Odeh Bisharat France’s hypocrisy on ‘anti-Semitism’
A new peak in European hypocrisy, which was also a new nadir in its moral wretchedness, was recorded last week when France’s National Assembly approved a bill stating that anti-Zionism is a form of anti-Semitism. This continent is clad in slogans of liberty, equality and fraternity, but unlike the East, which it describes in monstrous terms, it has abused its Jews for generations. Yet it’s this continent that’s now coming to teach us moral values.
In the seventh century, the second caliph, Umar Ibn al-Khattab, persuaded 70 Jewish families from Tiberias to return to Jerusalem, which was then under Muslim rule, according to Simon Sebag Montefiore’s book “Jerusalem: The Biography.” But in the 20th century, at the end of World War II, Europe turned its back on masses of Jewish refugees. And to emphasize the point, let us recall – again according to Sebag Montefiore, who cites the Armenian bishop Sebeos – that the first governor of Arab Jerusalem was a Jew.

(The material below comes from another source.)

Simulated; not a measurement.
{"formula": "Na4CoAuO5", "space_group": "Cmcm", "property": "relaxed structure and formation energy", "method": {"name": "r²SCAN+U (U = 2.3 eV on Co)", "program": "dft", "known_error": "On oxides and halides with a U in our tests, it missed measured formation enthalpies by 0.03 eV per atom and volumes by 1% on average. Its competing phases and elements may have used any of our builds. Put on one zero, their energies agreed within 0.13 meV per atom in nine of ten, but about one magnetic run in fifty ended in another state."}, "notes": ["A learned potential took the relaxation's first steps, and DFT finished it. No distortion of lower symmetry was looked for, except any that an order of spins or orbitals brings, so the crystal may be unstable against one.", "The values with spin–orbit coupling rest on a further run, with no atom moved and the spins started along c. All the others leave it out.", "The hull is built from a list of measured and predicted phases of these elements, in the same method. Most of those were relaxed by a learned potential and then loosely by DFT, which in a few left the potential's cell as it was.", "The energies of the metals with a U, and of O₂, F₂ and Cl₂, each have a shift that is fitted to measured formation enthalpies.", "A label such as Na1 counts that element's sites, in the structure's order.", "The formation energy is relative to bcc Na, Co's fitted energy, fcc Au and O₂'s fitted energy.", "Our list of phases has no other structure of this formula, so none was compared.", "In our tests on oxides, the gap in r²SCAN with a U missed measured ones by 0.5 eV on average, and was about as often too wide as too narrow.", "r²SCAN+U can choose the wrong magnetic order, or give one to a crystal that really has none."], "caution": "Some of these results are doubtful; see the notes after them.", "values": {"formation_energy_eV_per_atom": -1.352, "energy_above_hull_meV_per_atom": 12, "band_gap_eV": 2.51, "gap_is_direct": false, "least_direct_gap_eV": 2.54, "density_g_per_cm3": 4.99, "volume_Å3_per_atom": 12.94, "magnetic_order": "antiferromagnetic", "kind_of_order_is_decided_in_this_method": true, "net_moment_μB_per_formula_unit": 0.0, "formation_energy_with_spin_orbit_eV_per_atom": -1.361, "band_gap_with_spin_orbit_eV": 2.46, "dimensions_of_bonding": 3, "is_polar": false, "nearest_neighbours_Å": {"Co–O": 1.75, "Au–O": 2.0, "Na–O": 2.28}, "neighbours": {"Na1": "6 O (2 at 2.34, 2 at 2.36 and 2 at 3.10 Å) and 2 Na at 3.11 Å", "Na2": "5 O (1 at 2.28, 2 at 2.37 and 2 at 2.38 Å) [distorted NaO₅ square pyramid]", "Co": "5 O (1 at 1.75 and 4 at 2.04 Å) [CoO₅ square pyramid]", "Au": "4 O at 2.00 Å [AuO₄ square, angles 82 to 98°]", "O1": "1 Co at 1.75 Å and 6 Na (2 at 2.28 and 4 at 3.10 Å)", "O2": "1 Au at 2.00 Å, 1 Co at 2.04 Å (Au–O–Co 98°) and 4 Na at 2.34 to 2.38 Å"}, "shortest_distances_of_other_pairs_Å": {"Na–Co": 2.98, "Co–Au": 3.04, "Na–Au": 3.11}, "lowest_mixture_of_other_formulas": [{"formula": "Na3AuO3", "space_group": "P4_2/mnm", "share_of_atoms": 0.636, "formation_energy_eV_per_atom": -1.268, "structure_is_from": "the Materials Project"}, {"formula": "NaCoO2", "space_group": "R-3m", "share_of_atoms": 0.364, "formation_energy_eV_per_atom": -1.532, "structure_is_from": "the Materials Project"}], "energy_above_that_mixture_meV_per_atom": 12}, "measured": ["Measured at an unlisted temperature: a = 9.496 Å, b = 5.775 Å and c = 10.421 Å (Mader and Hoppe, Zeitschrift für anorganische und allgemeine Chemie, 1992; COD 1510098). The relaxed volume is 0.4% smaller. In the measured cell, the relaxed fractional coordinates put every atom within 0.04 Å of its measured place.", "Measured on Na4CoAuO5 (P21/m): volume 12.99 Å³/atom (diffraction)."], "structure": {"cell": {"a": 9.44, "b": 5.772, "c": 10.445}, "sites": [["Na", "8e", 0.3298, 0, 0], ["Na", "8g", 0.1857, 0.1741, 0.25], ["Co", "4c", 0, 0.7287, 0.25], ["Au", "4a", 0, 0, 0], ["O", "4c", 0, 0.4256, 0.25], ["O", "16h", 0.1399, 0.1529, 0.6169]], "relaxed_in": "r²SCAN+U (U = 2.3 eV on Co)", "before_relaxation": {"source": "a measured one from the Crystallography Open Database", "space_group": "Cmcm", "cell": {"a": 9.496, "b": 5.775, "c": 10.421}, "sites": [["Na", "8e", 0.3318, 0, 0], ["Na", "8g", 0.1856, 0.1795, 0.25], ["Co", "4c", 0, 0.7336, 0.25], ["Au", "4a", 0, 0, 0], ["O", "4c", 0, 0.4316, 0.25], ["O", "16h", 0.1383, 0.1494, 0.6172]]}}, "notes_on_the_results": {"notes": ["Through its 6 O, Na1 shares edges with 7 Na, 2 Co and 1 Au, and corners with 8 Na (Na–O–Na 115 to 164°), 2 Co and 2 Au. Through its 5 O, Na2 shares edges with 6 Na and 2 Co, and corners with 5 Na (Na–O–Na 101 to 162°), 1 Co and 4 Au. Through its 5 O, Co shares edges with 8 Na and 2 Au, and corners with 6 Na. Through its 4 O, Au shares edges with 2 Na and 2 Co, and corners with 12 Na.", "The relaxed crystal is itself among the listed phases, and the Materials Project or the COD lists a sample in its space group.", "Occupations of the d shells' natural orbitals, out of 1 for each spin, with U = 2.3 eV on Co: Co, majority 1.00 × 3, 0.99 × 2 and minority 1.00, 0.34, 0.27, 0.23, 0.20.", "The electrons with a U may settle in several states, and this is the lowest that a search found in this cell.", "The band gap is indirect, from a point near k = (0.61, 0, 0) to a point near k = (0, 0.36, 0.46). The least direct gap lies at a point near k = (0, 0.2, 0.5). Here k is in the reciprocal axes of the conventional cell."]}, "run_times": {"relaxation_and_ground_state": ["The learned potential PET-OMat, first guess at the structure, which DFT may not use (22 atoms): 12 s on 4 vCPUs (Intel Xeon).", "r²SCAN+U single point, 9 runs (22 atoms): from 10 s (32 k-points, light settings) to 36 s (144 k-points) on 4 vCPUs (AMD EPYC), summing to 3.6 min.", "r²SCAN+U single point, 9 runs (spin-polarised): from 10 s (44 atoms, 16 k-points, light settings) to 24 s (22 atoms, 144 k-points) on 16 vCPUs (AMD EPYC), summing to 2.5 min.", "r²SCAN+U search for the lowest filling of the orbitals, 2 runs (22 atoms, 12 k-points, spin-polarised, light settings): 28 to 49 s each on 4 vCPUs (AMD EPYC).", "r²SCAN+U relaxation (22 atoms, 32 k-points, spin-polarised, 6 steps): 18 s on 16 vCPUs (AMD EPYC).", "r²SCAN+U relaxation (22 atoms, 32 k-points, 7 steps): 45 s on 4 vCPUs (AMD EPYC).", "r²SCAN+U single point with band energies, 3 runs (22 atoms, 144 k-points, spin-polarised): from 26 s (bands at 10 k-points) to 49 s (bands at 58 k-points) on 16 vCPUs (AMD EPYC), summing to 2.0 min.", "r²SCAN+U single point with band energies (22 atoms, 24 k-points, bands at 12 k-points, spin-polarised): 50 s on 4 vCPUs (AMD EPYC).", "r²SCAN+U+SOC single point with band energies (22 atoms, 24 k-points, bands at 12 k-points): 2.0 min on 16 vCPUs (AMD EPYC).", "Together these used 2.3 vCPU-hours."]}}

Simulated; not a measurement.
{"formula": "Ca4In3Ge4", "space_group": "C2/m", "property": "relaxed structure and formation energy", "method": {"name": "r²SCAN", "program": "dft", "known_error": "On alloys and other crystals with few anions or none in our tests, it missed measured formation enthalpies by 0.05 eV per atom and volumes by 1.5% on average. Its competing phases and elements may have used any of our builds. Put on one zero, their energies agreed within 0.13 meV per atom in nine of ten, but about one magnetic run in fifty ended in another state."}, "notes": ["A learned potential took the relaxation's first steps, and DFT finished it. No distortion of lower symmetry was looked for, except any that an order of spins or orbitals brings, so the crystal may be unstable against one.", "The hull is built from a list of measured and predicted phases of these elements, in the same method. Most of those were relaxed by a learned potential and then loosely by DFT, which in a few left the potential's cell as it was.", "The states at the Fermi level are averaged over about 0.1 eV.", "A label such as Ca1 counts that element's sites, in the structure's order.", "The formation energy is relative to fcc Ca, tetragonal In and diamond Ge.", "Our list of phases has no other structure of this formula, so none was compared."], "values": {"formation_energy_eV_per_atom": -0.586, "energy_above_hull_meV_per_atom": 24, "cohesive_energy_eV_per_atom": 3.41, "band_gap_eV": 0.0, "states_at_fermi_level_per_eV_per_atom": 0.26, "unenhanced_sommerfeld_coefficient_mJ_per_K2_per_mol_of_atoms": 0.62, "density_g_per_cm3": 4.92, "volume_Å3_per_atom": 24.4, "magnetic_order": "none", "dimensions_of_bonding": 3, "is_polar": false, "nearest_neighbours_Å": {"Ge–Ge": 2.53, "In–Ge": 2.77, "Ca–Ge": 3.06}, "neighbours": {"Ca1": "5 Ge (2 at 3.06, 2 at 3.11 and 1 at 3.26 Å), 5 In at 3.53 Å and 5 Ca at 3.72 to 4.01 Å", "Ca2": "6 Ge (2 at 3.09, 2 at 3.21 and 2 at 3.32 Å), 5 In (2 at 3.40, 2 at 3.43 and 1 at 3.60 Å) and 4 Ca at 3.67 to 3.95 Å", "In1": "4 Ge (2 at 2.95 and 2 at 3.15 Å) and 8 Ca (4 at 3.43 and 4 at 3.53 Å)", "In2": "4 Ge (1 at 2.77, 2 at 2.81 and 1 at 2.87 Å), 2 In at 3.36 Å and 6 Ca (2 at 3.40, 3 at 3.53 and 1 at 3.60 Å)", "Ge1": "1 Ge at 2.53 Å, 2 In at 2.77 and 2.95 Å and 6 Ca (2 at 3.06, 2 at 3.09 and 2 at 3.21 Å)", "Ge2": "4 In (2 at 2.81, 1 at 2.87 and 1 at 3.15 Å) and 5 Ca (2 at 3.11, 1 at 3.26 and 2 at 3.32 Å)"}, "lowest_mixture_of_other_formulas": [{"formula": "CaGe2", "space_group": "R-3m", "share_of_atoms": 0.409, "formation_energy_eV_per_atom": -0.56, "structure_is_from": "the Materials Project"}, {"formula": "CaIn2", "space_group": "P6_3/mmc", "share_of_atoms": 0.409, "formation_energy_eV_per_atom": -0.594, "structure_is_from": "the Materials Project"}, {"formula": "CaGe", "space_group": "Cmcm", "share_of_atoms": 0.182, "formation_energy_eV_per_atom": -0.757, "structure_is_from": "the Materials Project"}], "energy_above_that_mixture_meV_per_atom": 24}, "structure": {"cell": {"a": 16.982, "b": 4.452, "c": 7.438, "beta": 107.29}, "sites": [["Ca", "4i", 0.3527, 0, 0.0809], ["Ca", "4i", 0.4262, 0, 0.6373], ["In", "2a", 0, 0, 0], ["In", "4i", 0.2126, 0, 0.6229], ["Ge", "4i", 0.0549, 0, 0.6584], ["Ge", "4i", 0.189, 0, 0.2245]], "relaxed_in": "r²SCAN", "before_relaxation": {"source": "a calculated one, made by putting other elements into a structure from the Materials Project or the Crystallography Open Database and relaxing it with the learned potential PET-OMat", "space_group": "C2/m", "cell": {"a": 17.137, "b": 4.474, "c": 7.501, "beta": 107.69}, "sites": [["Ca", "4i", 0.351, 0, 0.0821], ["Ca", "4i", 0.4252, 0, 0.6379], ["In", "2a", 0, 0, 0], ["In", "4i", 0.2138, 0, 0.6237], ["Ge", "4i", 0.0553, 0, 0.6564], ["Ge", "4i", 0.1878, 0, 0.22]]}}, "notes_on_the_results": {"notes": ["No moments survive from a start with parallel spins."]}, "run_times": {"relaxation_and_ground_state": ["r²SCAN single point, 2 runs (11 atoms): 14 s (36 k-points, spin-polarised) and 16 s (135 k-points, light settings) on 4 vCPUs (AMD EPYC).", "r²SCAN single point, 2 runs (11 atoms): 9 s (135 k-points, spin-polarised, light settings) and 15 s (405 k-points) on 16 vCPUs (AMD EPYC).", "r²SCAN relaxation (11 atoms, 160 k-points, 6 steps): 19 s on 16 vCPUs (AMD EPYC).", "r²SCAN single point with band energies (11 atoms, 200 k-points, bands at 254 k-points): 18 s on 16 vCPUs (AMD EPYC).", "Together these used 18 vCPU-minutes."]}}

Moreover, after all the horrors of Auschwitz and annihilation, this treacherous continent refused to pay the price of its crimes against the Jews. As the late author Amos Kenan put it, “The free world effortlessly saddled the Arabs with the debt it owes the Jews.” Consequently, most of the Palestinian people were expelled from their homeland to Arab countries, and even today, 70 years later, they are still living in refugee camps under shocking conditions.
The State of Israel has become part of hypocritical Europe in every field – economics, music and sports. And it’s also part of the white continent in terms of its diplomatic conduct. On one hand, it boasts of the loftiest human values, while on the other it rains disasters down upon the peoples of the Middle East. See, for instance, Algeria with regard to France and the Nakba with regard to Israel.
Now along comes the white continent, with its stinking freight of morality, and demands, with tremendous gall, that the Palestinians – the victims of its victim – shut up about the injustices that have been done to them in the course of Zionism’s implementation: expulsions, demolitions and discrimination. The Iraqi poet Muzaffar al-Nawab, in a similar situation, cried out, “How will you remain silent, you who have been raped?” Yes, let’s see you, members of the French parliament, being expelled from your homes and then being told to praise the expellers.
It’s important to remind the French that fighting anti-Semitism doesn’t necessarily mean toadying to the government of a state that has the fifth strongest military in the world, a government that conducts passionate love affairs with political leaders who embody dictatorship, anti-Semitism and racism – Viktor Orban, Rodrigo Duterte, Jair Bolsonaro and others.
Instead, fighting anti-Semitism means changing the reality in which Jews still live under regimes that incite against them. So here’s how to fight it: Stand up to the wave of anti-Semitism in the United States, which has surged since the election of Donald Trump, the best friend of Benjamin Netanyahu’s government.
Moreover, anyone who raises the banner of fighting anti-Semitism on its own, without linking it to racism against other ethnic and religious groups like Muslims, Mexicans and blacks, is collaborating with true anti-Semites, whose daily bread is incitement and division.
Finally, let’s note that the French decision bolsters those Israelis who rule out forming a governing coalition with Arab parties. So here you have a paradox. The Arabs can’t not oppose Zionism, which was catastrophic for them, yet most Israeli Jews define themselves as Zionists – each to his own Zionism, with some favoring the Zionism of the entire Land of Israel and others favoring two states for two peoples. And nevertheless, from this imbroglio, seeds of cooperation between Jews and Arabs have sprouted in recent years, on the basis of universal principles, without anyone inquiring too closely about who is a Zionist and who isn’t. This is keeping Israeli extremists awake at night.
But for now, help has come from the French right. “Birds of a feather flock together,” the Arabs say. You should be ashamed, my dear French, of your racist new fans.